Robust test of general relativity at the galactic scales by combining strong lensing systems and gravitational wave standard sirens

The measurement of the parametrized post-Newtonian parameter ${\gamma }_{\mathrm{PPN}}$ is a robust test of general relativity (GR). In some modified theories of gravity, ${\gamma }_{\mathrm{PPN}}$ may evolve with the redshift and deviate from one at high redshifts. This means that precise constraints on ${\gamma }_{\mathrm{PPN}}$ acquired in the solar system experiments could not be sufficient to test such theories and it is necessary to constrain ${\gamma }_{\mathrm{PPN}}$ with high precision at high redshifts.
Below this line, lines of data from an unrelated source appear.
DFT results

We ran PBEsol on a 2D form of MoTaSeTe3 and found that its average distance from each atom to its closest neighbor is 2.627 angstrom, its thickness excluding van der Waals radii is 3.712 angstrom, its unit-cell edge length a is 3.502 angstrom, its lattice parameter b is 6.065 angstrom and its average distance from the Ta site to its 6 nearest neighbors is 2.705 angstrom.

When monoclinic NiPS3 (#12) (+0.75% biaxial strain in the (001) plane) is calculated with r2SCAN+rVV10, the magnetization M is 0.00 μB per atom.

We ran PBE on monoclinic MgGeO2 (#12) and found that its ΔE_f is -1.88 eV atom⁻¹.

When rhombohedral VSe2 (#166) (on the lattice of TaSe2) is calculated with PBE+D3(BJ), the magnetization M is 0.28 μB per atom.

We ran PBEsol on Sn2S3Se (Ima2) and found that its unit-cell edge length a is 7.475 angstrom, its lattice parameter b is 10.46 angstrom, its length of lattice vector c is 7.351 angstrom, its calculated density is 4.769 g/cm^3, its average distance from each atom to its closest neighbor is 2.594 angstrom and its minimum first-shell coordination distance d_min of Sn is 2.572 angstrom.

We ran LDA on Heusler InAg2La (+3% biaxial strain in the (110) plane) and found that its electronic DOS in a window of about ±0.2 eV centered on the Fermi energy is 0.450 states/eV per atom and its avg. Fermi velocity v_F is 5.587 10⁵ m/s.

When hexagonal NbInC2 (#186) (-4.5% biaxial strain in the (0001) plane, other dimensions held) is calculated with PET-MAD-S 1.6+D3(BJ) (machine-learned potential), the strain energy per atom is 73.19 meV per atom and the mean in-plane normal stress in the tension-positive convention is -18.61 GPa.

When SnPtS2Se2 (P2/m) is calculated with r2SCAN+rVV10, the lowest zone-centre optic mode frequency (negative when imaginary) is 96.71 1/cm.

When 3C-SiC is calculated with PET-OMat-S+D3(BJ) (machine-learned potential), the atomic volume is 10.3 Å³/atom. In the lab, SiC (F-43m) shows a volume of 10.35 Å³/atom (diffraction).

When omeiite (OsAs2) (#58) is calculated with LDA, the atomic volume is 16.7 Å³/atom. When OsAs2 (Pnnm) is measured, the volume is 16.66 Å³/atom (298 K, diffraction).

We ran PBE on Ta2O5 (Cmmm) (started as P2/m) and found that its atomic volume is 14.2 Å³/atom. In the lab, Ta2O5 (Pmmm) shows a volume of 12.73 Å³/atom (diffraction).

When Cd2Re2O7 (Fd-3m) is calculated with PBE, the electronic DOS in a window of about ±0.4 eV centered on the Fermi energy is 0.558 states/eV per atom, the spin polarization P close to the Fermi level is -5.10 % and the largest single-site spin moment (m_max) is 0.541 μB.

We ran SevenNet-0+D3(BJ) (machine-learned potential) on hexagonal WSeS (#187) (-0.75% uniaxial strain along [11-20]) and found that its strain energy per atom is 0.363 meV per atom and its uniaxial tensile stress (negative in compression) is -0.832 GPa.

When cubic K3NaS2 (#227) is calculated with LDA, the theoretical band gap is 1.67 eV.

When hexagonal TiC (#187) is calculated with TPSS, the electronic DOS in a window of about ±0.2 eV centered on the Fermi energy is 0.215 states/eV per atom and the avg. Fermi velocity v_F is 2.656 10⁵ m/s.

When orthorhombic NbTaLi2O6 (#38) is calculated with MACE-MPA-0 (machine-learned potential), the atomic volume is 14.7 Å³/atom.

We ran PET-OMat-S (machine-learned potential) on hexagonal AlP (#187) and found that its ΔE_f is -0.13 eV atom⁻¹. Measurements on AlP (F-43m) find a formation enthalpy of -39.8 kcal/mol (298 K).

We ran GFN1-xTB (tight binding) on BN (F-43m) (+2% biaxial strain in the (001) plane, other dimensions held) and found that its lowest zone-centre optic mode frequency (negative when imaginary) is 956.3 1/cm.

We ran MACE-MPA-0 (machine-learned potential) on α-quartz SiO2 (#154) (-4.5% biaxial strain in the (0001) plane, other dimensions held) and found that its strain energy per atom is 16.09 meV per atom and its mean in-plane normal stress in the tension-positive convention is -4.686 GPa.

We ran CHGNet 0.3.0 (machine-learned potential) on 2H-NbLiS2 (-3.6% uniaxial strain along [11-20]) and found that its atomic volume is 15.7 Å³/atom. Measurements on unstrained NbLiS2 (P63/mmc) find a volume of 15.49 Å³/atom (diffraction).

We ran MACE-MPA-0 (machine-learned potential) on tetragonal PdAu (#123) (on the lattice of AuCu) and found that its elastic stiffness constant C44 is 140.4 GPa, its ν_VRH is 0.403, its longitudinal acoustic velocity (polycrystalline average) is 4.387 km/s, its speed of sound (shear waves, polycrystal) is 1.767 km/s and its elastic Debye temperature θ_D is 241.0 K.

When cubic ZrHf (#221) is calculated with PBE (remark: without LO-TO splitting), the highest Γ-point phonon frequency is 153 1/cm.

We ran PBE on a 2D form of ZrHfS4 and found that its CBM depth below vacuum is 5.40 eV.

When monoclinic ZnCdSeTe (#6) is calculated with SevenNet-0 (machine-learned potential), the ΔE relative to the Pmm2 configuration is 6.068 meV per atom.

However, in many approaches aimed at extragalactic tests of GR, the results might be biased due to entanglement of various factors, such as cosmic curvature, cosmic opacity, and the Hubble constant. Strong lensing systems naturally provide a laboratory to test ${\gamma }_{\mathrm{PPN}}$ at galactic scales and high redshifts, but there is degeneracy between measured strength of gravity and cosmic distances in the lensing system. Gravitational waves (GWs) from binary neutron star mergers (standard sirens) provide a direct way to break this degeneracy by providing self-calibrated measurements of the luminosity distance. We investigate the possibility of estimating ${\gamma }_{\mathrm{PPN}}$ by combining well-measured strongly lensed systems with GW signals from coalescing neutron stars. Such combination provides a cosmological-model independent, relatively pure and unbiased method for the inference of ${\gamma }_{\mathrm{PPN}}$ parameter, avoiding the influence of the above factors and the mass-sheet degeneracy in the lens. Based on the simulated future 55 lensed quasar systems we demonstrated that the precision of ${\gamma }_{\mathrm{PPN}}$ parameter obtained by our method could be of order of $\sim {10}^{-2}$. One may reasonably expect that our approach will play an increasingly important role in precise testing the validity of general relativity at galactic scales and high redshifts.

Figure 1

Redshift distribution of lenses and sources in a sample of 55 strong lensing systems expected to be observed in current and upcoming projects.

Figure 2

Posterior distributions for PPN parameters obtained by the combination of the future LSST survey and ET detector yields. Three panels illustrate the following parametrizations: ${\gamma }_{\mathrm{PPN}}={\gamma }_0$ constant case (left), ${\gamma }_{\mathrm{PPN}}=1+{\gamma }_1*z$ varying with redshift (middle), and ${\gamma }_{\mathrm{PPN}}=1+{\gamma }_1*a$ varying with the scale factor (right).

Figure 3

The reconstructed ${\gamma }_{\mathrm{PPN}}$ for the three parametrizations with their $1\sigma$ uncertainties. The purple dashed line represents the nonlocal Gauss-Bonnet theory. The green, pink, and blue bands correspond to the $1\sigma$ regions of the best-fitting in the constant, evolution with the redshift, and evolution with the scale factor cases, respectively.